Copy out again, unchanged, the listing below from the line that has "Q: What does PBEsol give for cubic" through the line that has "Answer: theoretical bandgap energy 2.6 eV".

┄┄┄┄┄┄┄┄┄┄┄┄┄┄┄┄┄┄┄┄

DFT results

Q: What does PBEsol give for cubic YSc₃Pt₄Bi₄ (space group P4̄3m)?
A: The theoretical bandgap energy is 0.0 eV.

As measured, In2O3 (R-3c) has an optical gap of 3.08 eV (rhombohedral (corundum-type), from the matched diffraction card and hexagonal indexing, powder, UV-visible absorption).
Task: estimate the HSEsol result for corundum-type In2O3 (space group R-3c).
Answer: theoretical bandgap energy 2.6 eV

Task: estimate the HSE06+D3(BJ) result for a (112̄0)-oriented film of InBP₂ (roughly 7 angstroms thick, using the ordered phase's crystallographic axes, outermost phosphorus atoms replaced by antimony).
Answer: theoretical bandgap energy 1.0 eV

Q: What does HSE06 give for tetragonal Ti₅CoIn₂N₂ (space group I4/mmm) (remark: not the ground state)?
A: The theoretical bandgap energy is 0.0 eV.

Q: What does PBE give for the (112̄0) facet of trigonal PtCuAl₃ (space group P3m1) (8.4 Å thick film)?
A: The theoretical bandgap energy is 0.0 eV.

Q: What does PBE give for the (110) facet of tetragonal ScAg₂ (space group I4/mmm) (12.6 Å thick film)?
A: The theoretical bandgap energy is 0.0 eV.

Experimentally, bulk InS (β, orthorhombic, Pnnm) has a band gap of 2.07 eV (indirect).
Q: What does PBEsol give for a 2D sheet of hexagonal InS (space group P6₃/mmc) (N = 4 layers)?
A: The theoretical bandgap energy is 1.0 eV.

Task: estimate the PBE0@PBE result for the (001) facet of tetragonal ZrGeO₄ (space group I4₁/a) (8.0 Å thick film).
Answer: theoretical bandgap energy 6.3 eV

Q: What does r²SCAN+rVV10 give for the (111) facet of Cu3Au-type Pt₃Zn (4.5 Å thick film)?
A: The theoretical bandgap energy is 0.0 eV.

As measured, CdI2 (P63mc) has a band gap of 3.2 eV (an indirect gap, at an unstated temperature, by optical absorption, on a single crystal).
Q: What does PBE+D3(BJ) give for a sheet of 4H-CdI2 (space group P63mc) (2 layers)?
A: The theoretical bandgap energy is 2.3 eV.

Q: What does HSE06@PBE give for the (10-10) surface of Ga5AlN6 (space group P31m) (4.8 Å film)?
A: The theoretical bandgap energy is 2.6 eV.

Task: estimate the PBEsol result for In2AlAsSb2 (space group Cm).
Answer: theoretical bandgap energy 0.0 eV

┄┄┄┄┄┄┄┄┄┄┄┄┄┄┄┄┄┄┄┄

• [SOLUTION TO THIS TASK]
Q: What does PBEsol give for cubic YSc₃Pt₄Bi₄ (space group P4̄3m)?
A: The theoretical bandgap energy is 0.0 eV.

As measured, In2O3 (R-3c) has an optical gap of 3.08 eV (rhombohedral (corundum-type), from the matched diffraction card and hexagonal indexing, powder, UV-visible absorption).
Task: estimate the HSEsol result for corundum-type In2O3 (space group R-3c).
Answer: theoretical bandgap energy 2.6 eV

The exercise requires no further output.